Soybeans were significantly firmer on the CBoT on Tuesday. November gained 21.50 US cents and closed at 1032.75 US cents per bushel. September followed with a plus of 21.00 US cents to 1012.75 US cents. Soybean meal also rose by 0.60 US dollars to 281.40 US dollars/short ton.
The bull market was triggered by a surprising acreage reduction in the USDA report: at 80.9 million acres, 2.5 million acres less than in the previous month were reported. Despite a slightly higher yield, US production fell to 4.292 billion bushels, 43 million below the July forecast.
Inventories also had a bullish effect. For the new marketing year, the USDA cut US ending stocks to 290 million bushels. Worldwide, the forecast fell to 124.9 million tons due to the new estimates. The condition ratings also fell slightly: The "good to excellent" share fell by one point to 68 percent.

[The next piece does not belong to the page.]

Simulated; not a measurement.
{"formula": "Hg3BeTe4", "space_group": "I-42m", "property": "relaxed structure and formation energy", "method": {"name": "r²SCAN+rVV10", "program": "our DFT code", "known_error": "On compounds with a large volume per atom in our tests, it missed measured formation enthalpies by 0.06 eV per atom and volumes by 1.7% on average. Its competing phases and elements may have used any of our builds. Put on one zero, their energies agreed within 0.13 meV per atom in nine of ten, but about one magnetic run in fifty ended in another state."}, "notes": ["A learned potential took the relaxation's first steps, and DFT finished it. No distortion of lower symmetry was looked for, except any that an order of spins or orbitals brings, so the crystal may be unstable against one.", "The values with spin–orbit coupling rest on a further run, with no atom moved. All the others leave it out. In our tests on six compounds, our DFT code and VASP differed by 0.01 eV per atom on average in the coupling's effect on the formation energy.", "The hull is built from a list of measured and predicted phases of these elements, in the same method. Most of those were relaxed by a learned potential and then loosely by DFT, which in a few left the potential's cell as it was.", "A label such as Hg1 counts that element's sites, in the structure's order.", "The formation energy is relative to solid Hg, hcp Be and trigonal Te.", "Our list of phases has no other structure of this formula, so none was compared.", "Its two gaps alone don't show whether spin–orbit coupling has inverted the bands.", "With spin–orbit coupling a gap in r²SCAN+rVV10 is usually too narrow, unless the bands are inverted, so it needn't be nearer the real one than the gap without."], "caution": "Some of these results are doubtful; see the notes after them.", "values": {"formation_energy_eV_per_atom": -0.222, "energy_above_hull_meV_per_atom": 14, "cohesive_energy_eV_per_atom": 2.24, "band_gap_eV": 0.45, "gap_is_direct": true, "least_direct_gap_eV": 0.45, "density_g_per_cm3": 7.5, "volume_Å3_per_atom": 31.04, "magnetic_order": "none", "formation_energy_with_spin_orbit_eV_per_atom": -0.233, "band_gap_with_spin_orbit_eV": 0.2, "least_direct_gap_with_spin_orbit_eV": 0.2, "dimensions_of_bonding": 3, "is_polar": false, "nearest_neighbours_Å": {"Be–Te": 2.45, "Hg–Te": 2.81}, "neighbours": {"Hg1": "4 Te at 2.84 Å [HgTe₄ tetrahedron, angles 105 to 120°]", "Hg2": "4 Te at 2.81 Å [HgTe₄ tetrahedron]", "Be": "4 Te at 2.45 Å [BeTe₄ tetrahedron]", "Te": "1 Be at 2.45 Å and 3 Hg (2 at 2.81 and 1 at 2.84 Å)"}, "lowest_mixture_of_other_formulas": [{"formula": "HgTe", "space_group": "F-43m", "share_of_atoms": 0.75, "formation_energy_eV_per_atom": -0.161, "structure_is_from": "the Materials Project"}, {"formula": "BeTe", "space_group": "F-43m", "share_of_atoms": 0.25, "formation_energy_eV_per_atom": -0.461, "structure_is_from": "the Materials Project"}], "energy_above_that_mixture_meV_per_atom": 14}, "structure": {"cell": {"a": 6.3, "c": 12.514}, "sites": [["Hg", "2a", 0, 0, 0], ["Hg", "4d", 0, 0.5, 0.25], ["Be", "2b", 0, 0, 0.5], ["Te", "8i", 0.2239, 0.2239, 0.3861]], "relaxed_in": "r²SCAN+rVV10", "before_relaxation": {"source": "a calculated one from the Alexandria database", "space_group": "I-42m", "cell": {"a": 6.403, "c": 12.737}, "sites": [["Hg", "2a", 0, 0, 0], ["Hg", "4d", 0, 0.5, 0.25], ["Be", "2b", 0, 0, 0.5], ["Te", "8i", 0.2222, 0.2222, 0.3868]]}}, "notes_on_the_results": {"notes": ["With a gap as narrow as this crystal's, r²SCAN+rVV10 can put the wrong valley lowest, as it does in Ge.", "Through its 4 Te, each Hg shares corners with 8 Hg (Hg–Te–Hg 103 to 105°) and 4 Be. Through its 4 Te, Be shares corners with 12 Hg.", "No moments survive from a start with parallel spins.", "The band gap is direct, at Γ.", "In r²SCAN+rVV10, a gap as narrow as this crystal's is often half the real one, or less."]}, "run_times": {"relaxation_and_ground_state": ["The learned potential PET-MAD, first guess at the structure, which DFT may not use (8 atoms): 13 s on 4 vCPUs (AMD EPYC).", "Our DFT code, r²SCAN+rVV10 single point, 4 runs (8 atoms): from 7 s (75 k-points) to 15 s (6×6×6 k-mesh) on 4 vCPUs (AMD EPYC), summing to 47 s.", "Our DFT code, r²SCAN+rVV10 relaxation (8 atoms, 75 k-points, 5 steps): 16 s on 4 vCPUs (AMD EPYC).", "Our DFT code, r²SCAN+rVV10 single point with band energies, 2 runs (8 atoms, 5×5×5 k-mesh): 9 s (bands at 3 k-points) and 18 s (bands at 61 k-points) on 4 vCPUs (AMD EPYC).", "Our DFT code, r²SCAN+rVV10+SOC single point with band energies, 2 runs (8 atoms, 75 k-points): 13 s (bands at 8 k-points) and 15 s (with a search for the band edges over many further k-points) on 16 vCPUs (AMD EPYC).", "Together these used 14 vCPU-minutes."]}}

The picture for canola was completely different. In Winnipeg, the November futures price plummeted by Can-$ 30.50 to Can-$ 650.30 per tonne. The background to this is China's announcement that it will impose a provisional anti-dumping duty of 75.8 percent on Canadian canola imports from Thursday. On Euronext, November rapeseed also fell by €7.00 to €466.50 per tonne.